The LinkedIn post that started a train of thought

Scary, perhaps. And as a prediction (“your society is doomed”), undeniably true. Even if the current corrupt and incompetent Tory government were able to maintain itself in power for billions of years, the death of the solar system would inevitably bring it to a merciful end.

Of course, Rand was not thinking in those terms. She was predicting doom on a much shorter time scale, but that is not much of a prediction either. Even on more human time scales all societies come to an end at some stage. For her prediction to have merit, it would have to be the ills that she describes that bring societies down.

It can happen, but these have not, historically, been the only reasons. Czarist Russia, in which Rand was brought up, had all those ills, but it was actually reasonably stable in 1914. It might have survived for a great deal longer if it had not been for something rather different. There was too much power concentrated in too few hands, and if a stupid action was proposed by those in charge, there is little to prevent it happening. Although it began with Austria Hungary attacking Serbia, it was the German decision to support  Franz-Josef that turned it into a pan-European and eventually global conflict. If George and Nicholas had been a little bit nicer to their cousin Wilhelm when they were younger, they might have been able to persuade him to call the whole thing off. As it was, it was the appalling losses suffered by the Russian armies that eventually persuaded the Russian people that the time had come to get rid of the Romanovs.

Historically hubris has been as destructive as corruption. Napoleon and Hitler were both led by a series of easy victories into thinking that invading Russia would be a good idea (it never has been), Italy under Mussolini hastened to grab a bit of France after the heavy lifting had been done by the Wehrmacht, and Japan thought it could get away with an attack on the United States. Until their rulers went mad, these were societies that were, economically at least, doing quite reasonably well. Corruption in the body politic is undeniably a bad thing, but its effects are far more easily corrected than military adventurism. If the Russian people decide to get rid of Putin, the trigger is far more likely to be unacceptable military losses in the Ukraine than the famously all-pervading corruption of the Russian state.

But enough of dubious history.
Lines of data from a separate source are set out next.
They can include metastable forms and reference structures, such as a clean host or a free molecule. Learned potentials proposed many of the starting structures, and made any amorphous part.

A periodic cell (Sb38Te57Ti, charge +2, atomic moments summing to 1.5 μB), relaxed in r2SCAN+rVV10:
96
Lattice="-4.2864 9.8991 -10.3073 -15.0026 3.7122 0 -4.2864 12.3739 10.3073" pbc="T T T"
Sb -12.859 12.341 -8.332
Sb -17.152 12.367 -8.338
Sb -8.559 12.374 -8.287
Te -4.274 7.417 -6.611
Te -14.997 11.134 -6.623
Te -10.705 11.134 -6.612
Te -6.412 11.136 -6.608
Te -17.137 14.826 -6.639
Te -12.857 14.82 -6.634
Te -8.57 14.843 -6.617
Te -10.72 6.179 -3.683
Te -6.425 6.19 -3.685
Te -17.135 9.903 -3.675
Te -12.852 9.905 -3.682
Te -8.57 9.885 -3.694
Te -4.284 9.886 -3.689
Te -15.003 13.623 -3.682
Te -10.701 13.616 -3.675
Te -6.419 13.592 -3.694
Te -17.175 17.297 -3.685
Te -8.525 17.295 -3.668
Te -12.849 17.374 -3.666
Sb -12.87 4.939 -1.974
Sb -8.566 4.934 -2.005
Sb -4.274 4.98 -1.961
Sb -6.431 8.648 -1.993
Sb -14.987 8.663 -1.97
Sb -10.727 8.651 -2.005
Sb -17.164 12.371 -1.99
Sb -12.859 12.392 -1.996
Sb -8.571 12.364 -2.007
Sb -19.314 16.065 -1.984
Sb -15.065 16.107 -1.996
Sb -6.406 16.063 -1.969
Sb -10.611 16.079 -1.926
Sb -8.508 19.746 -1.942
Sb -17.157 19.753 -1.945
Sb -12.825 19.798 -1.813
Te -10.706 3.696 0.005
Te -6.421 3.694 -0.008
Te -2.138 3.704 -0.018
Te -12.851 7.421 0.003
Te -8.569 7.413 0.015
Te -4.284 7.446 0.009
Te -14.998 11.14 0.017
Te -10.726 11.144 0.005
Te -6.432 11.134 0.022
Te -8.565 14.846 -0.023
Te -17.136 14.863 -0.001
Te -12.854 14.859 0.018
Te -19.258 18.552 -0.004
Te -15.007 18.55 0.028
Te -10.697 18.551 0.023
Te -21.426 22.265 -0.028
Te -17.129 22.256 -0.011
Te -12.852 22.286 0.025
Te -8.574 22.263 -0.001
Sb -10.7 6.106 1.93
Sb -12.919 9.936 1.933
Sb -8.608 9.892 1.872
Sb -4.252 9.93 1.948
Sb -10.805 13.632 1.921
Sb -6.455 6.123 1.965
Sb -14.983 6.178 1.972
Sb -17.155 9.922 1.997
Sb -14.997 13.629 1.982
Sb -6.361 13.594 1.995
Sb -17.115 17.334 2.017
Sb -12.849 17.34 2.013
Sb -8.553 17.306 2.015
Sb -19.244 21.042 1.997
Sb -14.985 21.046 2.001
Sb -10.694 21.041 2.014
Te -10.789 8.601 3.699
Te -6.337 8.601 3.713
Te -15.009 8.665 3.668
Te -17.143 12.38 3.68
Te -12.868 12.387 3.671
Te -8.563 12.487 3.718
Te -19.275 16.093 3.701
Te -14.994 16.09 3.71
Te -10.72 16.087 3.681
Te -6.405 16.088 3.682
Te -17.142 19.809 3.708
Te -12.851 19.811 3.708
Ti -8.55 9.892 4.923
Te -14.972 11.113 6.63
Te -10.66 11.107 6.619
Te -6.473 11.108 6.641
Te -17.134 14.83 6.637
Te -12.831 14.841 6.614
Te -8.556 14.898 6.638
Te -19.294 18.567 6.639
Sb -14.97 13.577 8.311
Sb -10.662 13.647 8.328
Sb -6.444 13.682 8.369

A periodic cell (Sb38Te57Ti), relaxed in r2SCAN+rVV10:
96
Lattice="-4.2864 9.8991 -10.3073 -15.0026 3.7122 0 -4.2864 12.3739 10.3073" pbc="T T T"
Sb -12.858 12.328 -8.343
Sb -8.558 12.328 -8.343
Sb -17.157 12.379 -8.334
Te -4.3 7.427 -6.635
Te -15.006 11.144 -6.626
Te -10.706 11.113 -6.648
Te -6.428 11.114 -6.632
Te -17.146 14.835 -6.633
Te -12.856 14.791 -6.63
Te -8.576 14.81 -6.625
Te -12.857 17.253 -3.832
Te -10.707 6.207 -3.669
Te -6.432 6.221 -3.655
Te -17.139 9.905 -3.682
Te -12.836 9.894 -3.674
Te -8.56 9.889 -3.657
Te -4.293 9.889 -3.66
Te -15.029 13.586 -3.684
Te -10.712 13.587 -3.665
Te -6.436 13.599 -3.665
Te -17.203 17.267 -3.661
Te -8.534 17.286 -3.67
Sb -12.84 19.813 -2.122
Sb -12.88 4.95 -1.982
Sb -4.281 5.007 -1.961
Sb -14.983 8.663 -1.977
Sb -10.72 8.653 -1.959
Sb -17.143 12.384 -2.006
Sb -8.57 12.356 -1.971
Sb -15.069 16.083 -2.025
Sb -10.645 16.059 -1.959
Sb -6.419 16.052 -1.965
Sb -8.578 5.022 -1.931
Sb -6.434 8.674 -1.936
Sb -12.814 12.342 -1.932
Sb -19.353 16.037 -1.903
Sb -17.167 19.743 -1.948
Sb -8.523 19.73 -1.943
Te -10.714 3.72 0.019
Te -6.425 3.708 0
Te -2.14 3.701 -0.027
Te -12.852 7.423 0.012
Te -8.569 7.422 0.035
Te -14.998 11.133 0.029
Te -10.721 11.142 0.023
Te -12.849 14.843 0.013
Te -17.151 14.862 -0.003
Te -8.58 14.851 -0.014
Te -19.274 18.55 0.012
Te -14.975 18.559 -0.042
Te -10.723 18.562 -0.036
Te -21.434 22.284 -0.031
Te -17.138 22.255 -0.043
Te -12.861 22.255 -0.042
Te -4.293 7.452 0.058
Te -6.467 11.138 0.052
Sb -12.902 9.964 1.944
Sb -17.11 17.349 1.944
Sb -14.994 21.027 1.938
Sb -10.68 6.113 1.956
Sb -6.433 6.133 1.984
Sb -14.976 6.186 1.977
Sb -17.157 9.91 2.014
Sb -4.271 9.93 1.951
Sb -15.001 13.643 1.97
Sb -10.778 13.638 1.955
Sb -6.385 13.598 2.023
Sb -12.861 17.337 1.972
Sb -8.583 17.342 1.951
Sb -19.27 21.039 2.001
Sb -10.708 21.041 1.964
Sb -8.617 9.877 2.238
Te -15.005 8.661 3.678
Te -17.142 12.388 3.672
Te -12.875 12.4 3.674
Te -19.249 16.137 3.679
Te -14.991 16.094 3.68
Te -10.721 16.109 3.661
Te -6.414 16.119 3.673
Te -17.14 19.816 3.667
Te -12.87 19.806 3.662
Te -10.821 8.597 3.831
Te -6.267 8.579 3.865
Te -8.573 12.543 3.88
Ti -8.546 9.896 5.017
Te -10.763 11.152 6.499
Te -6.385 11.156 6.512
Te -15.003 11.115 6.638
Te -17.137 14.851 6.622
Te -12.85 14.869 6.622
Te -8.575 14.933 6.64
Te -19.292 18.577 6.632
Sb -14.976 13.608 8.285
Sb -10.713 13.687 8.326
Sb -6.467 13.69 8.352
Te -4.29 12.371 10.291

A periodic cell (Sb38Te57Ti, charge +1, atomic moments summing to 0.8 μB), relaxed in r2SCAN+rVV10:
96
Lattice="-4.2864 9.8991 -10.3073 -15.0026 3.7122 0 -4.2864 12.3739 10.3073" pbc="T T T"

It is hard to disagree with Rand’s choice of targets, the more interesting question is why do people think it worthwhile to quote her when attacking them? Presumably because the quoter thinks that doing so adds strength to their argument, but those targets have been attacked by better and wiser people than Rand for some three millennia at least. There is no originality there, and where Rand failed completely was in prescribing solutions. Her prescription for a successful state, as described in Atlas Shrugged, is to have it run by a small number of super-intelligent and super-competent individuals backed by the coercive powers of the police, the army and the judiciary. We have seen states where that coercion has been exerted, usually by individuals who are, in their own minds bout only there, also super-intelligent and super-competent.

Perhaps the Rand-wagon is beginning to run out of steam. A few years ago the comments on a post like the one reproduced above would have been 90% adulatory, but in the thread that followed this one the pro-Rand and anti-Rand factions appeared to be almost equal.

One can hope that this is a trend.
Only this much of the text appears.